The Japanese video game stalwart is jumping on a trend that has paid off for publisher Activision with "Skylanders" and for Disney Interactive with "Infinity" play launched last year with characters from Pixar film "The Incredibles."
"It's been very successful," Disney Infinity senior producer Sean Patton said as he showed off new 'Marvel Super Heroes' interactive game pieces due for release later this year.
Game pieces give players toys then can hold, collect, and taken with them in ways that extend on-screen fun into the real-world, Patton noted while discussing their appeal.
Those being play at the Disney booth on the Electronic Entertainment Expo (E3) show floor included Hulk, Iron Man, and Spider Man.
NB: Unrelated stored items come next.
DFT results

Ca4H3F5 [P-43m, no. 215] was studied in DFT-PBEsol, where its static dielectric constant equals 8.4. MgZrAg [P63/mmc] was studied in DFT-HSE06, where its density of states within about 0.2 eV of the Fermi level equals 0.510 states/eV per atom. Within DFT-r2SCAN, Ba2ZrSnO6 [Fm-3m] is found to have a lowest optical phonon at the zone centre (negative if imaginary) of 83.00 cm⁻¹. Within HSE06+BSE, LuYPSbO8 [I-4m2, no. 119] (remark: doubtful) is found to have a binding energy of the lowest direct exciton of 0.896 eV, an energy of the lowest bright exciton of 4.091 eV and a refractive index at 589 nm with excitons of 1.877. Al5PAsSb3 [R3m, no. 160] was studied in DFT-r2SCAN, where its lowest optical phonon at the zone centre (negative if imaginary) equals 43.02 cm⁻¹. SbSeCl [P3m1, no. 156] was studied in PET-OMAD-S+D3(BJ) (machine-learned potential), where its mean lattice thermal conductivity at 300 K equals 2.411 W/(m K), its lattice thermal conductivity across the c axis at 300 K equals 3.029 W/(m K), its lattice thermal conductivity along the c axis at 300 K equals 1.176 W/(m K) and its mean lattice thermal conductivity at 300 K with a single isotope of each element equals 2.427 W/(m K). Within DFT-HSE06, Al2RhTi [P4/mmm, no. 123] is found to have a density of states within about 0.2 eV of the Fermi level of 0.463 states/eV per atom and a mean Fermi velocity of 4.935 10⁵ m/s. CaMgPtGaO6 [R3] was studied in DFT-PBEsol, where its bulk modulus equals 171 GPa. Within PBEsol+DMFT, GaMoOBr4 [C2, no. 5] (with the lattice vectors of MoGaOCl4) is found to have a largest lasting moment of a d shell in the paramagnet of 0.870 μB and a largest instantaneous moment of a d shell of 1.752 μB. Within DFT-r2SCAN, CaSrCs2Br6 [Fm-3m, no. 225] is found to have a mean electron effective mass of 0.36 m_e. AgWHf2 [P4/mmm, no. 123] was studied in DFT (LDA), where its formation energy equals -0.08 eV/atom. Within DFT-HSE06, Al2MgSe4 [P-42m, no. 111] is found to have a calculated band gap of 3.07 eV. BaCuO4 [P-1] was studied in DFT-PBEsol, where its calculated smallest direct gap equals 0.797 eV. B3As2Sb [P3m1] was studied in DFT-HSE06 (remark: doubtful: it includes the strain energy of another functional's geometry), where its formation energy equals 0.08 eV/atom. Within DFT-r2SCAN, InCr2B2 [Cmmm, no. 65] is found to have a longest distance from In to its first shell of neighbours of 2.940 Å. Sb4Se4ICl3 [Cm, no. 8] was studied in r2SCAN+D3(BJ), where its mean electron effective mass equals 0.29 m_e.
With rVV10, we obtain for a 2D sheet of CdI2-type FeI2 (1 layer thick) a vacuum work function of 5.20 eV.

With SevenNet-l3i5 (machine-learned potential), we obtain for SnF2 in No. 225 a cell volume per atom of 17.1 Å³ per atom. When SnF2 (P212121) is measured, the volume is 18.11 Å³/atom (diffraction).

Calculations on TiMo in Cmmm with r2SCAN+D3(BJ)-ATM yield a density of states N(E) averaged over approximately EF ± 0.4 eV of 1.092 states/eV per atom.

Calculations on the (10-10) surface of SiC in P63/mmc (9.9 Å film) with DFT-PBE yield a theoretical Eg of 0.00 eV. When bulk SiC (phase not stated) is measured, the band gap is 3.3 eV.

With PET-OMat-S (machine-learned potential), we obtain for a neutral N vacancy in wurtzite AlN in P63mc (under -1.5% of biaxial strain in the (0001) plane, 36-atom cell, N-rich) an energy of formation of 4.42 eV.

With rev-vdW-DF2, we obtain for a neutral S vacancy (site 4 of 4) in Mo3ReS8 in Pmm2 (24-atom cell) a density of states N(E) averaged over approximately EF ± 0.4 eV of 0.240 states/eV per atom.

With DFT-PBE, we obtain for the (001) rock-salt TlI surface (d_slab = 10.7 Å) an IP of 5.37 eV. Experiment gives TlI (Cmcm) an ionisation energy of 5.6 eV (p-type).

With DFT-PBE, we obtain for silver incorporated on the palladium sublattice (Ag_Pd) in PdPb2 in No. 140 (1 out of 8) a lattice parameter along the a axis of 7.062 Å, a unit-cell parameter c of 5.932 Å, a ⟨d⟩ from the doped site to its 10 NNs of 3.067 Å and a lattice volume change on a per-atom basis of 1.335 %.

With revPBE+D3(BJ), we obtain for a sheet of CdCl2 in R-3m (2 layers) a cleavage energy Ecl of 0.29 J/m2.

With DFT-r2SCAN, we obtain for the (100) Y2Sc2InN5 surface in No. 12 (d_slab = 9.5 Å) (remark: doubtful: it includes the strain energy of another functional's geometry) a γ_surf of 3.29 J/m2.

Calculations on LaY3Al4O12 in No. 229 with DFT-PBEsol (remark: doubtful: it includes the strain energy of another functional's geometry) yield a mixing energy relative to LaAlO3 and YAlO3 in the Pm-3m structure of 2.984 meV/atom.

With PBE+D3(BJ), we obtain for neutral antisite bismuth on the selenium sublattice (Bi_Se) (6-fold site) in BiSb3Se2Te4 in No. 8 (supercell of 30 atoms) (remark: doubtful) a total spin magnetic moment of the cell of 0.489 μB and a max. atomic spin moment ms of 0.055 μB.

With r2SCAN+D3(BJ), we obtain for In2GaSe3 in P1 an average electron effective mass of 0.13 m₀.

With SevenNet-l3i5 (machine-learned potential), we obtain for the (11-20) RbScO2 surface in No. 194 (d_slab = 6.6 Å) a γ_surf of 0.48 J/m2.

With PET-OMat-S (machine-learned potential), we obtain for CdZnO2 in No. 160 a cell volume per atom of 14.6 Å³ per atom.

With SevenNet-l3i5 (machine-learned potential), we obtain for the (11-20) Pb2SSe surface in No. 166 (d_slab = 6.4 Å) a γ_surf of 0.50 J/m2.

First-principles data

With DFT (r2SCAN), we obtain for ordered Ga0.25In0.75Sb0.5As0.5 (Pmm2) (remark: doubtful: it includes the strain energy of another functional's geometry) an energy of mixing from GaIn3As4 and GaIn3Sb4 in the Pmm2 structure of 25.24 meV/atom.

Task: estimate the MACE-MPA-0 (machine-learned potential) result for RbTl2NbSe4 in I-42m (at 3 GPa).
Answer: lowest q = 0 optical phonon frequency ν_opt (minus sign if imaginary) 27.20 cm⁻¹

Q: What does HSE12 give for Pd3Zn in Pm-3m, No. 221 (biaxially strained by +0.75% in the (001) plane)?
A: The density of states within about 0.2 eV of the Fermi energy is 0.641 states/eV per atom, the average Fermi velocity is 5.025 10⁵ m/s, the strain energy Es is -1.895 meV atom⁻¹ and the mean in-plane stress (negative in compression) is -1.073 GPa.

Task: estimate the PET-OMat-S (machine-learned potential) result for ZrZnGa2 in P4/mmm, No. 123.
Answer: compression modulus 98 GPa

Q: What does GGA-PBEsol give for ZnTeO4 in P2/c, No. 13 (biaxially strained by +2.4% in the (010) plane)?
A: The strain energy Es is 9.979 meV atom⁻¹ and the mean in-plane stress (negative in compression) is 5.834 GPa.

Calculated properties

PdMg3 (Pmmn, No. 59) by r²SCAN → L* 87, CIE a* -2, yellowness (b*) 5, C* 5
Cr(SO4)2 (C2/m) by r2SCAN+U+rVV10 → resistivity–mean free path product along the worst axis 621 ×10⁻¹⁶ Ω m², degree of transport spin polarisation 100 %
Cu2Rh2La3Si4 (Immm, No. 71) by r²SCAN → computed band gap 0.00 eV
PdMnSc2 (P4/mmm, No. 123) by r²SCAN → shear modulus 36.9 GPa, Young's modulus E 96.5 GPa, Poisson ratio (ν) 0.31, ρ_calc 5.66 g/cc, bulk modulus (K) 84.4 GPa, elastic anisotropy (universal index) 0.22
SbO3H (Fdd2, No. 43) by HSE06 → computed band gap 3.16 eV
Na2SbAsTe4 (P2/m, No. 10) by r2SCAN+rVV10 → electron occupation of the 5s subshell per antimony atom 2.0, occupied Sb 5s band centre relative to the VBM -8.49 eV, electron occupation of the 5p subshell per antimony atom 2.6, occupied Sb 5p band centre relative to the VBM -3.96 eV, electron occupation of the 4s subshell per arsenic atom 2.0, occupied As 4s band centre relative to the VBM -10.54 eV
Mo3Ti5 (Pmm2, No. 25) by r²SCAN → average partial charge on titanium by Bader partitioning 0.67 e, average partial charge on molybdenum by Bader partitioning -1.11 e
Al9NiSr (P63/mmc, No. 194) by r²SCAN → resistivity–mean free path product along the worst axis 19.0 ×10⁻¹⁶ Ω m²
BiSrO3 (R-3c, No. 167) by r²SCAN → ρ_calc 7.32 g/cc
ZnRuCo2C (P4/mmm, No. 123) by r²SCAN → largest sphere-integrated spin magnetic moment 1.26 Bohr magnetons, energy change from the most favourable altermagnetic order to the most favourable competing order -157 meV per magnetic atom
TlCs2Cl5 (Pnma, No. 62) by r2SCAN+rVV10 shifted to the HSE06 gap → refractive index n along [100] at λ = 589 nm 1.88, refractive index n_b at 589 nm 1.88, refractive index for 589 nm light polarised parallel to the c-axis 1.90
Ba8NiCu2 (C2/m) by r2SCAN+rVV10 → average Bader volume per Ba atom 52.0 Å3, average Bader volume per Ni atom 36.9 Å3, average Bader volume per Cu atom 37.9 Å3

DFT results

DFT-LDA run on Be3ZnTe2S2 (Cmm2, no. 35) (remark: doubtful: it includes the strain energy of another functional's geometry) finished: E_mix (ref. Be3ZnTe4 and Be3ZnS4, both P-43m) = 88.05 meV atom⁻¹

Computed values

According to r2SCAN, Ba2MgGe2O7 (P-421m) has a Kurtz–Perry effective second-harmonic generation coefficient d_KP of 0.04 pm/V, a maximum SHG coefficient d for parallel pump and harmonic polarizations of 0.05 pm/V and a nonlinear optical Miller delta δ_M of 0.005 pm/V.

According to r2SCAN, CuGa3P2Se2 (P-4m2) has a Kurtz–Perry effective second-harmonic generation coefficient d_KP of 49.5 pm/V, a maximum SHG coefficient d for parallel pump and harmonic polarizations of 67.6 pm/V and a nonlinear optical Miller delta δ_M of 0.083 pm/V.

According to r2SCAN, Li2ZrTeO6 (R3) has a Kurtz–Perry effective second-harmonic generation coefficient d_KP of 1.69 pm/V, a maximum SHG coefficient d for parallel pump and harmonic polarizations of 3.01 pm/V and a nonlinear optical Miller delta δ_M of 0.065 pm/V.

At the r2SCAN level, Ge2SeS (R3m) shows a Kurtz–Perry effective second-harmonic generation coefficient d_KP of 45.5 pm/V, a maximum SHG coefficient d for parallel pump and harmonic polarizations of 88.7 pm/V and a nonlinear optical Miller delta δ_M of 0.114 pm/V.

Calculations on hexagonal S₂SnTi (space group P6₃/mmc, #194) with r²SCAN yield a titanium 3d density of states at the Fermi energy per eV per titanium atom of 0.70, a tin 5s density of states at the Fermi energy per eV per tin atom of 0.095, a tin 5p density of states at the Fermi energy per eV per tin atom of 0.27 and a sulfur 3p density of states at the Fermi energy per eV per sulfur atom of 0.064.
Calculations on CaLaPd2As2 (space group P-3m1) with r²SCAN yield an elastic tensor component C11 of 173 GPa, an elastic tensor component C12 of 101 GPa, an elastic tensor component C13 of 39.8 GPa, an elastic tensor component C33 of 108 GPa, an elastic tensor component C44 of 32.5 GPa and an elastic tensor component C14 of -7.8 GPa.
Calculations on tetragonal Al₂IrMn₄Ni (space group P4̄m2, #115) with r²SCAN yield a resistivity × MFP, worst axis of 23.2 ×10⁻¹⁶ Ω m² and a spin polarization of the current of -38 %.
Calculations on monoclinic OSc₂Se₂ (space group C2/m, #12) with r²SCAN yield a pressure coefficient of the band gap dE_g/dP of -43.9 meV/GPa, a calculated volume deformation potential of the band gap a_V of 2.85 eV, a calculated volume deformation potential of the minimum direct band gap of 1.55 eV and a bulk modulus under hydrostatic loading of 64.9 GPa.
Calculations on LaBi5 (space group Cmmm) with r2SCAN+rVV10 yield a density of states at the Fermi energy of 0.51 per eV per atom.
With r²SCAN, we obtain for cubic Ca₂H₆Mn (space group Fm3̄m, #225) a VB1–VB2 splitting in the spin channel of the VBM of 0.00 eV.
With r²SCAN, we obtain for monoclinic Au₂BaGa₅ (space group C2/m, #12) a mean Bader effective charge Q_B of Ba of 1.29 e, a mean Bader effective charge Q_B of Au of -1.08 e and a mean Bader effective charge Q_B of Ga of 0.17 e.
Calculations on monoclinic CuKS₃Y (space group P2₁/m, #11) with r2SCAN+rVV10 yield an imaginary dielectric function ε_2 (interband only) at 3 eV of 0.40 and an imaginary dielectric function ε_2 (interband only) at 5 eV of 4.0.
monoclinic In2Ge2ScGaTe6 [C2]
functional: TM
near-Fermi-level density of states (DOS, window half-width ≈ 0.4 eV): 0.311 states/eV per atom

hexagonal Sn2Al3CuCa3 [P-62m]
functional: TM
near-Fermi-level density of states (DOS, window half-width ≈ 0.2 eV): 0.312 states/eV per atom

ZnPt2Si2 [C2/m]
functional: PET-OMat-S (machine-learned potential)
volume: 16 Å³/atom

triclinic Sc2Hg2Ag2TeS5 [P1]
functional: hybrid DFT (HSE06)
calculated direct band gap: 1.601 eV

cubic PdK2H6 [Fm-3m]
functional: DFT-PBEsol
ε(0): 6

Cu2ZnHfSe4 [I-4]
functional: r2SCAN+SOC
conduction-band effective mass: 0.55 m₀

monoclinic CdZnBeTe3 [Cc]
functional: DFT (r2SCAN)
average high-frequency dielectric constant: 7.516
mean long-wavelength refractive index: 2.742

tetragonal PbSn4GeSi2 [I-4]
functional: DFT (r2SCAN)
volume: 30 Å³/atom

trigonal sulfur [P3221]
functional: DFT (LDA)
remark: doubtful: it relaxed to a cell whose proportions differ from the given one's by over 8%; without LO-TO splitting
top zone-centre optical mode: 493 cm^-1
experimental value: S (Fddd): highest zone-centre phonon = 477 cm⁻¹ (the highest of the modes with A_g symmetry, below 20 K, by vibrational spectroscopy)

orthorhombic AlBa [Cmcm]
functional: MS1
remark: doubtful: it relaxed to a cell whose proportions differ from the given one's by over 8%
volume: 39 Å³/atom

rhombohedral ZrMgN2 [R-3m], (0001) in-plane biaxial strain of +1%
functional: LC-ωPBE
calculated direct band gap: 8.214 eV

tetragonal Au2YSi2 [I4/mmm], at the lattice parameters of YFe2Si2
functional: HSEsol
calculated band-gap energy: 0.0 eV

PtCd3 [P4/mmm], on the lattice of PtAu3
functional: DFT (r2SCAN)
average nearest-neighbor distance: 2.815 Å
average Cd-site bond length (12 nearest neighbors): 2.905 Å

Ta6RuCo [Pm-3]
functional: r2SCAN+rVV10
volume: 16 Å³/atom

Al3PSb2 [P3m1]
functional: DFT (r2SCAN)
volume: 26 Å³/atom

tetragonal Cu2CaSiS4 [I-42m]
functional: DFT (LDA)
remark: doubtful: it includes the strain energy of another functional's geometry
formation energy per atom: -1.0 eV/atom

Computed values

LiCd2GaTe4 (I-42m)
functional: PBEsol+D3(BJ)
elastic stiffness coefficient c33: 50.71 GPa
elastic stiffness coefficient c44: 18.65 GPa
highest Γ-point phonon frequency of the simulation cell: 354.2 cm-1
Poisson's ratio (Voigt–Reuss–Hill average): 0.352
polycrystalline longitudinal sound velocity: 3.222 km s⁻¹
transverse elastic wave velocity in the polycrystal: 1.539 km s⁻¹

Calculated properties

## CsRbLi4As2 in Pmm2, Mg substituting for Li (site 1 of 2), 1 in 16
r2SCAN results
a-axis length: 4.465 angstrom
unit cell dimension b: 7.089 angstrom
c-axis lattice parameter: 6.783 angstrom
average of the 6 shortest interatomic distances from the doping site: 2.699 angstrom
relative variation of the volume per atom: 3.211 %

## BaSr2Lu2O5Te in I4mm
r2SCAN results
V/N: 19.5 A^3/atom

## Ga6In2As7Sb in Cm
PET-OMAD-S (machine-learned potential) results
arithmetic mean of the Voigt and Reuss shear moduli: 30.87 GPa
Hill-averaged Young's modulus: 78.52 GPa
largest normal-mode wavenumber at the simulation cell's Brillouin-zone center: 247.9 cm⁻¹
Voigt-Reuss-Hill Poisson ratio ν_VRH: 0.272
Vickers hardness (empirical model): 4.662 GPa
longitudinal wave speed cL in a polycrystal: 4.257 km/s

## InAl2GaBP5 in Cm
PET-OMat-S (machine-learned potential) results
longitudinal wave speed cL in a polycrystal: 6.410 km/s
transverse acoustic velocity vT in polycrystalline form: 3.586 km/s
Debye temperature ΘD from the average sound velocity: 437.5 K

Versions of Disney Infinity are tailored for all major consoles.
Toys To Life
Activision pioneered the "Toys-To-Life" category in 2011 with the introduction of "Spyro's Adventure" in a shrewd move bridging virtual worlds and real life when it comes to video games.
Skylanders has become a US$2 billion franchise, according to Activision.
"We shook up the kids game industry, and it was a phenomenal success," said Paul Reiche, co-founder of Toys for Bob studio that created 'Skylanders.'
"People grow up thinking their toys are alive; we just want to make that true."
Actually handling toys and sharing in-game experiences with them has resonated with players young and old, according to Reiche.
While the prime demographic for "Skylanders" is pre-teen boys, there was a lengthy queue waiting to demo a coming "Trap Team" version of the game at E3 where children are not allowed.